§ EXERCISE DESCRIPTION: According to the text below on riding a scooter in Bali, what color was the scooter that ended up lying on the ground in San Francisco?

§ STUDY TEXT:

= = =

While I’ve driven cars for many years (with both automatic and manual transmissions), the first time I drove a scooter-or any two-wheeled motorized vehicle—was many years ago when I was living in San Francisco. A friend who drove one around the city offered to teach me how to drive it. I got on and few seconds later I almost crashed it into my own car. All I remember was the beige scooter lying on the ground on its left side. It was purely a miracle that I was still standing and my own car’s left door was still intact.

Fast forward thirteen years, and I’ve found myself on the tropical paradise called Bali, Indonesia. I’m staying in a town of approximately 300,000 people. The town (Ubud) has an uncanny resemblance to San Francisco; it’s filled with nice tree-lined streets, organic cafes and lots of hippies and as well as some hipsters. And I’m exploring this beautiful town and island not by walking or driving, but by riding my very own Honda scooter.

Bali, Indonesia, a tropical island in the middle of Indian Ocean, lacks any kind of public transportation of any kind. While there are taxis (in many towns, your only choice is to negotiate a rate and hire a private car), they’re impractical for daily exploration and only make sense when you’re moving from one area to another-especially if you’re carrying luggage. Another option is to use your two feet for getting around, but then you’d be confined to a small radius around your hostel or hotel (it also gets very hot during the day).

= = =

§ RECORDS PROVIDED:
First-principles data

bond-order (force field) predicts that Cd2SeTe (P3m1) (ε_biax = +1.5% in the (0001) plane) has an E(ε) − E(0) of 3.659 meV/atom and a half-trace of the in-plane stress tensor (compression negative) of 1.229 GPa.
EAM (force field) predicts that CoAgCu (P3m1) (remark: not the ground state) has an atomic volume of 13.7 A^3/atom.
CHGNet 0.3.0 (machine-learned potential) gives zinc blende ZnS (F-43m) (remark: without LO-TO splitting) a highest phonon wavenumber at q = 0 (without LO–TO splitting) of 228 cm⁻¹. In experiments on it, the highest zone-centre phonon is 278 cm⁻¹ (at 16 K, by Raman scattering).
DFT (r2SCAN) predicts that PbTiO3 (P4mm) (+3.6% biaxial strain in the (001) plane, other dimensions held) has an E(ε) − E(0) of 31.18 meV/atom and a half-trace of the in-plane stress tensor (compression negative) of 10.16 GPa.
DFT-PBE gives Ag2Cu3Cl4Br (R3m) a cell length a of 3.941 angstrom, a c of 51.52 angstrom, a mass density of 4.515 g/cm³ and an average nearest-neighbor distance of 2.416 angstrom.
DFT-PBEsol predicts that AgPd2AuIn2 (P3m1) (ε_biax = +1.6% in the (11-20) plane) (remark: doubtful) has a d_max from Ag to its first coordination shell of 3.440 angstrom.
DFT (r2SCAN) gives LiHgC12 (P6/mmm) (remark: doubtful: it relaxed to a cell whose proportions differ from the given one's by over 8%) an atomic volume of 12.0 A^3/atom.
GFN1-xTB (tight binding) predicts that W4SSe7 (Pm) (ε_biax = -0.5% in the (001) plane) has an atomic volume of 18.4 A^3/atom.
LAK predicts that Mn2AlP (P21) has a density of electronic states g(E) within roughly 0.2 eV on either side of the Fermi level of 0.382 states/eV per atom, an electron spin polarization in an energy window around EF of -44.64 % and a maximum local spin moment of 2.466 μB.
DFT-PBEsol predicts that Ru2CoNiAl4 (Cmmm) (ε_biax = -1% in the (001) plane) has a density of electronic states g(E) within roughly 0.2 eV on either side of the Fermi level of 0.479 states/eV per atom, an E(ε) − E(0) of 2.802 meV/atom and a half-trace of the in-plane stress tensor (compression negative) of -3.524 GPa.
DFT-PBE predicts that hcp Au (P63/mmc) (+5.4% shear strain between [1-100] and [0001]) has a minimum optical phonon frequency ω_min at the Γ point (imaginary modes negative) of 30.40 cm⁻¹.
rev-vdW-DF2 gives GeV2C2Sn (P3m1) a mass density of 5.581 g/cm³, an average nearest-neighbor distance of 2.100 angstrom, a cell length a of 3.146 angstrom, a c of 11.01 angstrom and an average first-shell bond length around the V site of 1.938 angstrom.
DFT (r2SCAN) predicts that Na2MgCoF7 (Imma) has a calculated band gap on the k-point mesh, which may exceed the true gap (0 if below 0.1 eV) of 1.17 eV.
r2SCAN+rVV10 gives Sb2SeTe2 (R3m) (remark: doubtful: it includes the strain energy of another functional's geometry) an energy difference ΔE with respect to the C2/m phase of -15.90 meV/atom.
DFT (r2SCAN) gives YSc2Ga2N5 (Imm2) (uniaxial strain ∥ [001]: -1.6%) a cell length a of 3.158 angstrom, a b-axis length of 4.618 angstrom, a c of 15.51 angstrom, a mass density of 5.700 g/cm³, an average nearest-neighbor distance of 2.166 angstrom and a minimum first-shell coordination distance d_min of Y of 2.280 angstrom.
AM05 gives LaVO3 (R-3c) ([11-20]–[1-100] shear strain: +3%) a magnetic moment per atom of 0.40 Bohr magnetons per atom.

= = =

§ THE ANSWER: Beige